How to Find Your Keyboard's Rollover Limit

Use the live tester above. Start with two keys held simultaneously, then three, then four, increasing until the on-screen keyboard stops matching what your fingers are pressing. When one of the held keys disappears from the display, you have found the practical rollover limit for that particular combination and zone.

Important: rollover limits are often zone-specific. The WASD cluster may handle more simultaneous keys than the number row, or a keyboard may show full NKRO in a diode-protected gaming zone and 6KRO everywhere else. Test the specific keys you care about.

For a focused combo check instead of a maximum-capacity check, use the keyboard ghosting test. For checking individual stuck or repeating keys, see the stuck key test.

Common Problems and Solutions

  • Rollover limit drops after connecting via USB hub: Powered USB hubs generally do not affect HID rollover. Unpowered or poorly shielded hubs can occasionally corrupt HID packets. Test directly in a motherboard USB port to rule out the hub.
  • Keyboard advertises NKRO but test shows 6KRO: Many keyboards require a firmware switch or a special key combination to enable NKRO mode (often a Fn + key combo listed in the manual). Check the manufacturer's documentation for a gaming mode or NKRO toggle.
  • Modifier keys seem to reduce the non-modifier limit: Modifiers use separate bytes in the HID report, so they typically do not consume the six non-modifier slots. If you see limit changes with modifiers held, the keyboard may have a firmware quirk rather than a protocol issue.
  • Test shows fewer keys on wireless mode than wired: Wireless HID profiles sometimes use compressed report formats to reduce packet overhead. Check whether the keyboard has a wired + NKRO mode option that can be enabled via firmware.

N-Key Rollover FAQ

Do I need NKRO for normal typing?

Usually not. Most everyday typing and office shortcuts work comfortably within the 6KRO limit, since it is rare to hold six non-modifier keys simultaneously during normal text input. Gamers, rhythm game players, and users with complex shortcut needs are the most likely to benefit from full NKRO.

Why does the rollover result change with different keys?

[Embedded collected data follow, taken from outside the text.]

DFT results

With HSE06 + transition-state theory with r2SCAN prefactors, we obtain for V_O in a-In-Ga-Zn-O (In:Ga:Zn = 2:1:2) (161-atom sample no. 5) (remark: a learned potential made the glass; not checked against measurements; corrected for the glass's own relaxation) a log10 D (cm²/s) at 100 °C, q = +2 of -21.8, a log10 D (cm²/s) at 200 °C, q = +2 of -17.8, a log10 D (cm²/s) at 300 °C, q = +2 of -15.3 and a log10 D (cm²/s) at 400 °C, q = +2 of -13.5.
Calculations on B segregant at the Ta-terminated Rh(111)/WC-type TaN(0001) coincidence interface (most stable site, one solute atom per 1.00 nm², matched at 16:13 surface cells, rotated by 13.9°, TaN strained by 1.5% and 1.5%) with r2SCAN meta-GGA (remark: an idealized interface, with no sites tried inside the TaN) yield a nearest Rh neighbor distance of the B solute of 2.00 Å, a Bader charge of the B solute of 0.26 e and an atomic volume of the B solute (Voronoi) of 8.6 Å3.
With PBE0-D3(BJ)//ωB97X-D3(BJ), we obtain for the gas-phase electron-impact dissociative ionization CHF2CHF + e⁻ → F⁺ + CHF2CH + 2e⁻ (parent molecule: 1,2,2-trifluoroethyl radical) (remark: not checked against measurements) a thermochemical threshold E_th(0 K) of 22.58 eV.
Calculations on the metathesis reaction RuF5 + SiH2Cl2 → RuHF4 + SiHCl2F in the gas phase with ωB97X-D3(BJ) yield an interatomic distance R(Ru-H) of the newly created bond in the first product of 1.55 Å, a Ru-H Mayer BO (bond formed, product 1) of 0.93, a Hirshfeld charge of Ru in the first product of 0.88 e, an interatomic distance R(Si-F) of the newly created bond in the second product of 1.59 Å, a Mayer bond index for the Si-F bond formed in the second product of 1.15 and a Hirshfeld partial charge q(Si) in the second product of 0.43 e.
Calculations on interstitial oxygen in amorphous indium gallium zinc oxide (In:Ga:Zn = 1:3:2) (at a site where it rests at charge 0 as a peroxide ion, with O bonded to Zn at 1.98 Å, Zn at 2.07 Å, and O bonded to Ga at 1.85 Å, Ga at 2.13 Å) with DD-PBE0 (remark: a learned potential made the glass; not checked against measurements, and a related check on crystals missed; a single hole may be bound too weakly; one site in one model; includes a lasting rearrangement of the glass) yield a (0/-) defect level below the bottom of the conduction band of 1.35 eV, a (-/2-) defect level below the bottom of the conduction band of 1.91 eV, a (0/-) defect level above the top of the valence band of 2.72 eV and a (-/2-) defect level above the top of the valence band of 2.16 eV.
Calculations on bis(ethylcyclopentadienyl)ruthenium adsorbed on amorphous Si3N4 with surface densities of 4.3 NH2 and 4.3 NH per nm² (1.16 nm² cell) with transition-state theory on HSE06-D3(BJ)//r2SCAN+rVV10 (remark: not checked against measurements; crowded by its periodic images; one patch of a glass that a learned potential made; the slab has a lower form) yield an activation energy for molecular desorption from the Arrhenius equation at 250 °C of 0.94 eV, a log10(k_des/s⁻¹) for molecular desorption at 150 °C of 6.3, a log10(k_des/s⁻¹) for molecular desorption at 250 °C of 8.5, a log10(k_des/s⁻¹) for molecular desorption at 350 °C of 9.9 and a log10(k_des/s⁻¹) for molecular desorption at 450 °C of 11.0.
With PBEsol + defect scattering theory, we obtain for a substitutional Br impurity in W [Im-3m] (remark: spin-orbit coupling would change it) a specific residual resistivity (dilute limit) of 9.04 μΩ cm per at.%.
With r2SCAN meta-GGA, we obtain for MgIn3 [Pm-3m] (remark: not checked against measurements) a Sharvin conductance per unit area through the (001) plane of 0.767 ×10¹⁵ S/m², a Sharvin conductance per unit area through the (110) plane of 0.782 ×10¹⁵ S/m², a Sharvin conductance per unit area through the (111) plane of 0.764 ×10¹⁵ S/m² and a ⟨G/A⟩ in the ballistic limit, averaged over all plane normals of 0.774 ×10¹⁵ S/m².
Calculations on the gas-phase dissociative ionization e⁻ + Ru(PhEt)(C4H6) → Ru(C4H6)⁺ + PhEt + 2 e⁻ (PhEt: ethylbenzene, ligand: butadiene) with r2SCAN-D4//ωB97X-D3(BJ) (remark: not checked against measurements) yield a thermochemical threshold E_th(0 K) of 9.48 eV.
Calculations on amorphous gallium zinc oxide (Ga:Zn = 5:1 in atomic ratio) with interstitial oxygen (at a site where it rests at charge 0 as a peroxide ion, with O bonded to Ga at 1.88 Å, Zn at 2.33 Å, and O bonded to Ga at 1.96 Å, Zn at 2.05 Å, Fermi level at the conduction band minimum, against ½O2) with HISS (remark: a learned potential made the glass; not checked against measurements, and a related check on crystals missed; a single hole may be bound too weakly; one site in one model) yield a formation energy of the defect in the -1 charge state of 0.06 eV.
With RPBE on r2SCAN+rVV10 geometries, we obtain for single Mn atom on free-standing ML 1H-WS2 with one empty S column (remark: the same calculation in r2SCAN+rVV10 missed its lab check) an E_b at the lowest-energy site, relative to the free atom (positive = bound) of 2.28 eV, a penetration transition-state energy vs. free atom of 1.63 eV, a ΔE_min (ref. adatom on pristine sheet) of -2.33 eV and an energy at the top of the pass-through path measured from the adatom state on the pristine monolayer of 1.58 eV.
With transition-state theory on r2SCAN+rVV10, we obtain for the reaction O-H* + MoCl5 → O-MoCl4* + HCl on OH-terminated amorphous Ta2O5 (4.7 OH nm⁻²) (1.27 nm² cell, gas at 10 Pa) (remark: this method missed its lab check on sticking probabilities; a higher saddle may lie on the way; one patch of a glass that a learned potential made; other bonds change too; the slab has a lower form; with estimated vibrations) a decadic logarithm of the reverse reaction rate constant, k in s⁻¹, at 250 °C of 12.5 and a log10 γ (γ = reaction probability per collision) at 250 °C of 0.0.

Because the internal keyboard matrix assigns keys to different rows and columns. Rollover limits are often enforced per matrix zone rather than globally. Some rows and columns have diodes protecting every intersection; others rely on the default protocol limit.

Can I test rollover on a laptop keyboard?

Yes. Laptop keyboards are often exactly where users notice rollover and ghosting limits, particularly during gaming. The slim switch mechanisms and compact matrix designs in laptops frequently show lower rollover than standalone gaming keyboards.

Is 6KRO enough for gaming?

For most games, yes. Typical real-time game inputs rarely exceed four or five simultaneous keys. 6KRO becomes insufficient in rhythm games, fighting games with complex input sequences, or MMOs where many ability bindings are held together with modifiers.

How is N-key rollover different from anti-ghosting?

Anti-ghosting is a hardware design that prevents false phantom key signals in a matrix keyboard by adding diodes. NKRO is the practical result: with full anti-ghosting across every key, the keyboard can report all simultaneously held keys without dropping any. A keyboard can have partial anti-ghosting (only in specific zones) and therefore not achieve full NKRO on the whole board.